The Big Idea: Gregory Lynch, Jr.

The story of The Black Scorpions is a story of wartime and those who served in it, but as co-author Gregory Lynch, Jr. tells us in this Big Idea, it’s also a story of families, of fathers and sons, and of waiting until the right elements have come together to finally tell a tale.


If you were part of a world changing event, it is only natural to think you would want to tell people about your participation in that event. Such was the case for my grandfather, James Augustus Lynch, who participated in World War 2. He was the adjutant and later executive officer of an air combat unit known as the 64th Fighter Squadron, part of the 57th Fighter Group. The 64th Fighter Squadron adopted The Black Scorpion as their moniker and mascot after first encountering them in the sands of Egypt.

For my grandfather, The Big Idea was simple: write about his experiences fighting across the top of Africa and up through Italy. He finally sat down to write the book in the late 1960s. It took him about four years to come up with his first rough draft. Sadly, my grandfather passed away without finding a publisher for his book.
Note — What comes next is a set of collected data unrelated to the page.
Computed values

Rh2CoNiAl4 in P4/mmm, point defect Al_{Co}[0], 32-atom host supercell | DFT (PBEsol) (remark: doubtful) | net spin magnetization integrated over the cell: 0.892 μ_B
MoReS4 in Pm, sheet, 1 layer | rev-vdW-DF2 | DOS within ~0.2 eV of EF: 0.518 states/eV per atom
WMoS2Se2 in P-6m2, point defect V_{Mo}[0], 24-atom host supercell | DFT-LDA (remark: doubtful: the moment doesn't fit the electron count, so bands are partly filled on this k-mesh) | net spin magnetization integrated over the cell: 1.781 μ_B | largest on-site spin moment: 0.256 μ_B
Na5NiSO2 in P4/mmm, neutral Ni vacancy, 36-atom cell | DFT (PBEsol) | mean radial shift ⟨Δr⟩ of the defect's first neighbours (negative if inward): 0.061 angstrom | maximum host-atom displacement: 0.111 angstrom
In5P2AsSb2 (11-20) in R3m, 8.7 Å slab | r2SCAN meta-GGA | avg. NN distance rNN: 2.622 angstrom | vertical distance between the film's topmost and bottommost nuclei: 7.718 angstrom | shortest interatomic contact: 2.518 angstrom
TaC in P63mc | DFT (PBEsol) | DOS within ~0.4 eV of EF: 0.359 states/eV per atom
CdHgZnS3 (11-20) in P3m1, 8.0 Å slab | DFT (PBE) (remark: doubtful: it includes the strain energy of another functional's geometry) | surface energy: 0.2 J/m2
SnGe3O4, 2D sheet | r2SCAN meta-GGA | mh* (harmonic average over directions): 1.135 m₀
Ag (11-20) in R-3m, 5.7 Å slab | DFT (PBEsol) | DOS within ~0.2 eV of EF: 0.369 states/eV per atom
RuTi (110) in Pm-3m, 12.8 Å slab | DFT (PBEsol) (remark: doubtful: it includes the strain energy of another functional's geometry) | surface energy: 2.8 J/m2
Hf2SSe2Te in P3m1 | r2SCAN meta-GGA (remark: doubtful) | DOS within ~0.4 eV of EF: 0.123 states/eV per atom
TaNbSSe3 in P3m1, point defect In_{Ta}, 1 out of 4 | PBE+D3(BJ) | ΔE_sub: 3.2 eV
alpha-Ti in P63/mmc, Sc substituting for Ti, 1 in 36 | r2SCAN meta-GGA | unit cell dimension a: 2.946 angstrom | unit-cell parameter c: 4.645 angstrom | average distance from the dopant site to its 12 nearest neighbors: 2.952 angstrom | lattice volume change on a per-atom basis: 0.914 %
Pb3SSe2 (001) in Immm, 13.0 Å slab | r2SCAN meta-GGA (remark: doubtful: it includes the strain energy of another functional's geometry) | surface energy: 0.3 J/m2
KCl | DFT (PBE) | formation energy: -2.0 eV/atom [experiment: formation enthalpy -435.9 kJ/mol (sylvite, 298 K)]
Cd2MgZnSe4 in Pm | PET-OMat-S (machine-learned potential) | shear modulus (VRH average): 17.33 GPa | Young's modulus E in the Hill approximation: 46.24 GPa | maximum zone-centre phonon frequency ω_max of the modelled cell: 275.3 cm^-1 | formation energy referenced to the Pmc21 phases of CdZnSe2 and CdMgSe2: 3.334 meV/atom | VRH Poisson's ratio: 0.334 | longitudinal wave speed cL in a polycrystal: 3.824 km s⁻¹
CdHgSeTe (11-20) in R3m, 8.9 Å slab | HSE06 hybrid DFT | calculated direct gap Eg,dir: 1.554 eV
Ag2Ni3Sn2 (001) in C2/m, 10.0 Å slab | DFT (PBE) | DOS within ~0.2 eV of EF: 0.643 states/eV per atom
AuGa in Pnma, (010) surface, 5.6 Å film | RPBE (remark: doubtful) | DOS within ~0.2 eV of EF: 0.317 states/eV per atom
ZrGeSi (001) in C2/c, 4.5 Å slab | PET-OMat-S (machine-learned potential) | surface energy: 1.3 J/m2
YSc3InN5 in I4mm | DFT (PBEsol) | unit cell dimension a: 3.255 angstrom | unit-cell parameter c: 22.90 angstrom
InGaTe2 in P63mc, sheet, 3 layers | optB86b-vdW (remark: doubtful) | conduction band minimum below the vacuum level: 4.3 eV
Sb4Se3Te3, point defect Bi_{Se} (site 3 of 3) in a sheet, 1 out of 6 | SCAN (remark: doubtful) | electron work function: 5.1 eV
tetragonal GeO2 (100), 4.4 Å slab | PBEsol+D3(BJ) | calculated energy gap: 2.7 eV [experiment: bulk GeO2 (rutile, P42/mnm): band gap 4.68 eV]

Formula  Symmetry  System  Method  Theoretical widest gap near the Fermi level [eV]  Theoretical gap between filled and empty levels [eV]
AuRbS2Zn  C2/m  As dopant on a S site, 1 in every 12 substituted  DFT-HSE06  2.294  0.000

DFT results

| formula | space group | case | theory | remark | result |
|---|---|---|---|---|---|
| MgCdSSe | R3m | -2.4% axial strain in the [0001] direction | PET-OMat-S (machine-learned potential) | without LO-TO splitting | top optical phonon 332 cm⁻¹ |
| In4Ga2As3Sb3 | Amm2 | - | MACE-MPA-0 (machine-learned potential) | without LO-TO splitting | top optical phonon 167 cm⁻¹ |
| Sb2STe2 | - | sheet | DFT-PBEsol | doubtful | electron affinity 4.9 eV |
| TaWS3Se | P3m1 | - | PBE+D3(BJ) | - | energy of formation -0.9 eV per atom |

For years, the story of the book lived on. Whenever members of the extended Lynch family gathered, whether it was visiting my great-aunt in San Francisco, or at my cousins house back in Massachusetts, talk would always turn to my grandfather’s unpublished work about World War Two, and wouldn’t it be wonderful to someday to see his story in print.

My father was the biggest champion of his father’s book. He thought what really set the book apart from other World War 2 memoirs where the pictures that accompanied the book. James Lynch was the company censor for the the Black Scorpions. Pictures taken by the men were contraband, and it was his job to collect those pictures, which he did. It was also his job to destroy the photographs, which he did not. At the end of the war, he had a great stash of pictures to help illustrate his memoir.
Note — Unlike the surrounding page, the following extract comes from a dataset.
Computed values

At the DFT (r2SCAN) level, Ti₃Fe₄Zn (Im3̄m, #229) shows a density of 6.69 g/cm³, an energy above competing phases of 104 meV/atom, a cohesive energy of 4.40 eV/atom and a states at Fermi level of 0.56 per eV per atom. According to hybrid DFT (HSE06), zinc-blende SrO (F-43m) has a volume of 21.7 Å³ per atom. Measurements on SrO (Fm-3m) find a volume of 17.19 Å³/atom (298 K, diffraction). According to hybrid DFT (HSE06), LiAlPo₂ (P4̄m2, #115) has a calculated band gap of 1.28 eV. At the r2SCAN+rVV10 level, Hg₃CdSe (P4/nmm, #129) shows a least plasma energy over polarisations of 2.22 eV, a share of sunlight that a flat surface absorbs of 53 %, a plasmonic quality −ε1/ε2 at 633 nm of 0.00 and a reflectance at 633 nm of 34 %. According to DFT (r2SCAN), BaMgB₂O₅ (C2, #5) has a calculated band gap of 5.03 eV. At the r2SCAN+rVV10, averaged at 300 K level, Ag₂InAlTe₄ (I4̄, #82) shows a mean hole mass of 0.61 mₑ. At the r2SCAN+rVV10 level, TiAuCd₃ (P4/nmm, #129) shows a density of 10.03 g/cm³, an energy above competing phases of 13 meV/atom, a cohesive energy of 2.72 eV/atom and a states at Fermi level of 0.41 per eV per atom. According to r2SCAN+rVV10, LiBiS₂ (C2/m, #12) (remark: without LO-TO splitting) has a top optical phonon of 288 cm⁻¹. At the hybrid DFT (HSE06) level, SrZn₃Te₄ (I4̄2m, #121) shows an energy of formation of -0.80 eV per atom. According to DFT (r2SCAN), YPd₂Ga₃ (P6/mmm, #191) (wavelength: 633, thickness: 10) has a chroma C* of 9, a share of sunlight that a flat surface absorbs of 39 %, a transmittance of daylight through a film 10 nm thick of 29 %, a width of the hyperbolic range of photon energy of 0.00 eV, a contrast of the reflectance between polarisations at 633 nm of 0 points and a mean absorption of a small sphere in water from 400 to 700 nm of 20.8 μm² per μm³. At the hybrid DFT (HSE06) level, CaZnGeO₄ (I4̄, #82) shows a calculated least direct gap of 4.80 eV. According to hybrid DFT (HSE06), Ag₂SrSiS₄ (I4̄2m, #121) has a calculated band gap of 1.74 eV. Experimentally, Ag2SrSiS4 (I-42m) has a band gap of 2.08 eV (tetragonal). According to hybrid DFT (HSE06), LiCdInO3 (Imm2) has a calculated least direct gap of 2.96 eV. According to DFT (PBE), CeCu₂In (Fm3̄m, #225) has a volume of 19.3 Å³ per atom. In experiments on it, the volume is 19.57 Å³/atom (diffraction). At the hybrid DFT (HSE06) level, Sr₂SnGeO₆ (I4/m, #87) shows a calculated least direct gap of 2.99 eV. According to HSE06+D3, K2CaGe2Te2O12 (C2/m) has an energy of formation of -1.60 eV per atom.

Somewhere along the way, the pictures were lost. This also became part of the lore of the book. My father would talk bitterly about the empty file folder that used to contain the pictures that was right next to the folder which contained the manuscript. My father thought the book would be nothing without the photographs. If we could find the photographs and put them with the manuscript, we would have a real chance of getting the book published.

Finding the photographs and getting the book published was the mantra shared at many family gatherings. My Uncle Jimmy, who ended up with most of my grandfather’s possessions, would occasionally remark about where in his warren of a basement he thought the photographs might be located. But there was never a hunt for the photographs.
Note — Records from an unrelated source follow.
According to DFT-r2SCAN, MgZr8Al2Pb3SnN4 (space group Pm) has a shear modulus μ of 51 GPa and an elastic modulus of 132 GPa. At the DFT-r2SCAN level, the (10-11) NbMnSi surface (space group P-62m, No. 189) shows a surface energy per unit area of 2.35 J m-2. According to DFT-r2SCAN, Zn3AlAsSe3 (space group C222_1, No. 20) has an average volume per atom of 22.8 Å3/atom. At the r2SCAN+U level, BaNiO3 (space group R32, No. 155) shows an average volume per atom of 12.9 Å3/atom. Measurements on BaNiO3 (P63mc) find a volume of 13.20 Å³/atom (diffraction). According to DFT-r2SCAN, BaTa12S8 (space group C2) has an E_form of -0.96 eV atom⁻¹. According to r2SCANh, Bi2MgTe4 (space group C2/m, No. 12) has an E_form of -0.48 eV atom⁻¹. According to r2SCAN+rVV10, La12CoNi9Ir2Al12 (space group P31m, No. 157) (remark: the magnetic order is undecided) has a net magnetic moment μ of 0.00 μ_B/atom. At the DFT-r2SCAN level, LiCuAl2S4 (space group P21) shows an energy of the next band above the CBM at the same k-point, relative to the CBM of 0.21 eV, a smallest energy separation to the next band among states near the valence band maximum of 0.05 eV, a smallest principal effective mass of holes of 1.37 m_0, a maximum eigenvalue of the hole effective-mass tensor of 12.93 m_0, a depth of the highest opposite-spin valence state below the valence band maximum of 0.00 eV and an energy separation between the highest and second-highest valence bands at the VBM k-point of 0.20 eV.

First-principles data

Task: estimate the r2SCAN result for Zr9C8 (P-31m).
Answer: net magnetic moment 0.00 μB/atom

Q: What does r2SCAN give for K2Mo2O7 (potassium dimolybdate) (C2/m)?
A: The net magnetic moment is 0.00 μB/atom.

Q: What does r2SCAN give for LuScO3 (lutetium scandate) (P-1)?
A: The net magnetic moment is 0.00 μB/atom.

Q: What does HSE06 give for InGaTe2 (Pnnm)?
A: The net magnetic moment is 0.00 μB/atom.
* Cu1 Ni7 (Fm-3m, No. 225): DFT-PBEsol enthalpy of formation 0.02 eV per atom
* Au2 Cu1 In1 (P4/mmm, No. 123): DFT-PBE enthalpy of formation -0.08 eV per atom
* P1 Pb2 Sc1 Se6 (Fm-3m, No. 225): DFT-PBEsol enthalpy of formation -0.30 eV per atom
* ordered Ga2S1.5Te1.5 (C2/m, No. 12): r2SCAN+rVV10 enthalpy of formation -0.40 eV per atom
* WReS4 (P-6m2): DFT-PBEsol (remark: doubtful: it includes the strain energy of another functional's geometry) enthalpy of formation -0.67 eV per atom
* O1 Zn1: DFT-r2SCAN (remark: doubtful: it includes the strain energy of another functional's geometry) enthalpy of formation -1.66 eV per atom; vs experiment: formation enthalpy -348.28 kJ/mol (298.15 K)
* Ga3ScO6 (R-3), R-3 order with 50% unlike pairs: MACE-MPA-0+D3(BJ) (machine-learned potential) enthalpy of formation -2.47 eV per atom
* S1 Se1 V1 (P-6m2, No. 187): DFT (LDA) (remark: doubtful: it includes the strain energy of another functional's geometry) enthalpy of formation -0.88 eV per atom
* Ba2 F12 Ge1 Pb1 (C2/m, No. 12): optB86b-vdW (remark: doubtful: it includes the strain energy of another functional's geometry) enthalpy of formation -3.02 eV per atom
* Nb2Se8I (I422): DFT-PBEsol (remark: doubtful: it includes the strain energy of another functional's geometry) enthalpy of formation -0.60 eV per atom
* B3 In1 N4 (P-6m2, No. 187): r2SCAN+rVV10 (remark: doubtful: it includes the strain energy of another functional's geometry) enthalpy of formation 0.73 eV per atom
* C1 Hf1 Pb1 Sn1 (P3m1, No. 156): PET-MAD-S 1.6 (machine-learned potential) (remark: doubtful: it includes the strain energy of another functional's geometry) enthalpy of formation 0.08 eV per atom
* Ge4SSeTe2 (P2/m): DFT-PBE enthalpy of formation -0.12 eV per atom
* cubic perovskite YAlO3 (Pm-3m): DFT-PBE (remark: doubtful: it includes the strain energy of another functional's geometry) enthalpy of formation -3.14 eV per atom; vs experiment: YAlO3 (perovskite, Pnma): formation enthalpy -1813.4 kJ/mol (298 K)
* MoSeTe (P-6m2): optB88-vdW enthalpy of formation -0.39 eV per atom
* Bi1 Li2 O6 Sb1 (P4/m, No. 83): DFT-PBEsol enthalpy of formation -1.36 eV per atom
* O2 Sr1 Zn1 (P4/mmm, No. 123): MACE-MPA-0 (machine-learned potential) enthalpy of formation -1.90 eV per atom
* O3 Sn1 Sr1 (Cmcm, No. 63): DFT-PBE enthalpy of formation -2.17 eV per atom
* Co3 Ge3 Nb1 Ta2 (Ima2, No. 46): DFT-PBE enthalpy of formation -0.35 eV per atom
* Al1 As2 In3 P2 (R3m, No. 160): PET-OMAD-S (machine-learned potential) enthalpy of formation -0.26 eV per atom
* PbSi5Ge6 (Cm): DFT-PBEsol enthalpy of formation 0.10 eV per atom
* C2 Si1 Zr1 (P6_3mc, No. 186): DFT-PBEsol enthalpy of formation 0.02 eV per atom
* Hg3SiTe (Pmmm): MACE-MPA-0 (machine-learned potential) enthalpy of formation 0.17 eV per atom
* Cl4 Gd1 Na1 (P-1, No. 2): PBE+U enthalpy of formation -2.55 eV per atom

The story stayed there for twenty five years until in the early 2000s, I decided it was time to do something about the famous book. My father had xeroxed a copy of the manuscript and given it to his children. I determined if anything was to be done with the book, the book needed to be typed into a word processing program, so the book could be worked on. The reason I took on this task leads me to my Big Idea. My father would be overjoyed to see his father’s book in print. My Big Idea was to see if I could do this small thing to make my father happy. So after hearing about this book for at least thirty years, I finally read it.

As I went through manuscript, I could see why the book had been rejected for publication. It’s not that the story was bad, it wasn’t, the problem was the presentation and the formatting of the manuscript was all off. The most egregious example was the fact ninety percent of the book was in all caps. I’m sure my grandfather felt like he was typing out yet another report for the military. To me it felt like my grandfather was yelling at me for three hundred pages.

By going through the book, I could see what my father saw. There was a really good story in there. My grandfather experienced things that should be shared. He was also telling a story about a facet of the war not very well known. This made me want to get the book published more than ever. But there was still the question of the pictures.

As word spread that I was working on my grandfather’s book, a familiar call and response developed between me any my cousins who were now in charge of my Uncle’s house, potential home of the missing photographs. They would ask me if the book was finished. I would ask them how goes the hunt for the pictures. That went on for at least a decade, until one day I received a text from my cousin announcing the photographs had been found. They were in an album in a box that only the cleaning out of the house revealed. The discovery meant only one thing: I now had to finish the book.

I’m glad they found the photos. It gave me the final impetus to fulfill a mental promise I had made to my father to get his father’s book published. Unfortunately, my father did not live long enough to see the finished product. As for my grandfather, his tale will finally be available for lots of people to read.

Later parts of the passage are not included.